United Nations recognizes environmental champion

Grant and Award Announcement

Monash University

Sir Bob Watson, Monash University

image: Sir Bob Watson has received a United Nations Champions of the Earth award for his services to science. view more 

Credit: Monash Sustainability Institute

Monash Sustainability Institute (MSI) Sir Louis Matheson Fellow Sir Bob Watson has received a United Nations Champions of the Earth award for his services to science.

The award, which is the United Nations highest environmental accolade, is awarded to those whose service to the environment is saving lives, improving livelihoods and bettering environmental governance and conservation.

Sir Bob leads MSI's highly-lauded Sustainable Development Solutions Program which is running it's second regional workshop in Indonesia this week.

Sir Bob was awarded the prize for Science and Innovation, for 'promoting the science behind ozone depletion, global warming and the impacts of biodiversity loss'.

The award is the United Nations flagship environmental prize, recognising outstanding visionaries and leaders in the fields of policy, science, entrepreneurship and civil society action. Past laureates have included Mikhail Gorbachev, Al Gore, Felipe Calderon, Mohamed Nasheed, Marina Silva and Vinod Khosla.

Sir Bob said he was delighted and humbled to receive the honour.

"The award implicitly recognises the value of scientific knowledge in national and international environmental policy formulation," Sir Bob said.

MSI Director, Professor Dave Griggs congratulated Sir Bob on his award.

"It is a great honour to have one of the world's pre-eminent environmental leaders at Monash but even more important is the important work that Sir Bob leads, focussing on solving some of the world's most intractable sustainability problems," Professor Griggs said.

Sir Bob has devoted his career to promoting the science behind ozone depletion, global warming and loss of biodiversity and the degradation of ecosystem services.
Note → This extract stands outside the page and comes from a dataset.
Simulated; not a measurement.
{"formula": "DyNiSb", "space_group": "F-43m", "property": "dielectric response", "method": {"name": "r²SCAN perturbation theory, at 0 K", "program": "our DFT code", "known_error": "In our tests against measurements, in r²SCAN, electronic permittivities over 5, in transition metals' compounds, were typically 16% too high (12 crystals), and static ones under 20 in those compounds were 13% off (10, mostly measured at room temperature), but no tested crystal had 4f in the core without being an oxide."}, "notes": ["In our tests on crystals that have gaps under 1.5 eV and no Pb or Bi, the electronic permittivity was up to 40% off.", "The indices and the reflectance, at normal incidence, hold well below the gap and above the vibrations, and the polarisability is by Clausius and Mossotti's relation.", "The listed frequencies are harmonic, at Γ and transverse, with each degenerate set given once. Stability away from Γ wasn't calculated.", "The static permittivity is for a cell that keeps its shape, so it leaves out any part from a piezoelectric strain.", "The values leave out spin–orbit coupling.", "The remaining notes are on the crystal's structure and ground state.", "Dy is calculated as trivalent, with its 4f electrons held in the core, so their moment and levels are left out. Its PAW file is pslibrary's, regenerated with an added f projector that was set by agreement with VASP.", "The ground state's values with spin–orbit coupling are our DFT code's without it, plus the changes that VASP finds in r²SCAN, since our DFT code can't add it with our PAW files that hold 4f electrons in the core."], "caution": "Some of these results are doubtful; see the notes after them.", "values": {"static_permittivity": 19.8, "electronic_permittivity": 16.8, "ionic_permittivity": 2.97, "refractive_index": 4.1, "principal_refractive_indices": [4.099, 4.099, 4.099], "birefringence": 0.0, "reflectance_below_the_gap": 0.369, "electronic_polarisability_Å3_per_formula_unit": 12.6, "static_permittivity_tensor": [[19.8, 0, 0], [0, 19.8, 0], [0, 0, 19.8]], "electronic_permittivity_tensor": [[16.8, 0, 0], [0, 16.8, 0], [0, 0, 16.8]], "born_charges_e": [{"site": "Dy", "mean": 2.09}, {"site": "Ni", "mean": -2.27}, {"site": "Sb", "mean": 0.18}], "infrared_active_frequencies_cm-1": [162, 174], "permittivity_that_each_adds": [0.04, 2.92], "other_optical_frequencies_cm-1": [], "highest_polar_longitudinal_frequency_cm-1": 189}, "structure": {"cell": {"a": 6.309}, "sites": [["Dy", "4a", 0, 0, 0], ["Ni", "4c", 0.25, 0.25, 0.25], ["Sb", "4b", 0.5, 0.5, 0.5]], "relaxed_in": "r²SCAN", "starting_structure": "a measured one from the Crystallography Open Database"}, "ground_state": {"method": "r²SCAN", "program": "our DFT code", "energy_above_hull_meV_per_atom": 0, "magnetic_order_without_4f_moments": "none"}, "notes_on_the_results": {"notes": ["The k-mesh may be coarse for the vibrations. It wasn't refined further, since a small error in their forces would change the static permittivity by under 4%.", "The least direct gap is only 1.33 eV in r²SCAN, whose gaps are usually too narrow, so the electronic permittivity and the figures that grow with it may be too large. In our tests r²SCAN's ε∞ was 7% above measurement in GaAs, but 29% in Cu₂O, whose band edge has d states.", "Of the 2.97 that the ions add to the mean permittivity, 2.92 comes from the vibration at 174 cm⁻¹ (kinetic energy 80% Ni and 18% Dy). The polar vibrations' mean frequency, weighted by what each adds and taken over inverse squares, is 174 cm⁻¹.", "The lowest optical vibration's kinetic energy is 63% Sb and 35% Dy, and the highest one's 80% Ni and 18% Dy.", "The remaining notes are on the crystal's structure and ground state.", "Learned potentials relaxed some other structures of this formula and put them higher, and DFT didn't calculate them, so one may still be lower.", "Without spin–orbit coupling, a narrow gap in r²SCAN of a compound of Sb, Te, Hg or Tl can be too wide as well as too narrow."]}, "run_times": {"this_property": ["Our DFT code, r²SCAN DFPT Γ-point phonons, permittivity and Born charges with their ground state (3 atoms, 7×7×7 k-mesh, 10×10×10 non-uniform k-mesh for the field's response in a reduced basis): 2.2 min on 4 vCPUs (AMD EPYC)."]}}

His plaudits include the Award for Scientific Reviewing from the National Academy of Sciences in 1992; the American Association for the Advancement of Science Award for Scientific Freedom and Responsibility in 1993; the insignia of Honorary Companion of St Michael and St George from the British Government in 2003. He has also received the Blue Planet Award in 2010 - Japan's equivalent of the Nobel Prize. He was elected Fellow of the Royal Society of Britain in 2011 and received a knighthood in 2012 for his services to the United Kingdom. Professor Watson has held science leadership positions at the US White House, the World Bank, NASA, and UK's Department for Environment, Food and Rural Affairs. He was chair or co-chaired of several UN ozone assessments, the Millennium Ecosystem Assessment, the International Assessment of Agricultural Science and Technology for Development, and the UN's Intergovernmental Panel on Climate Change (IPCC).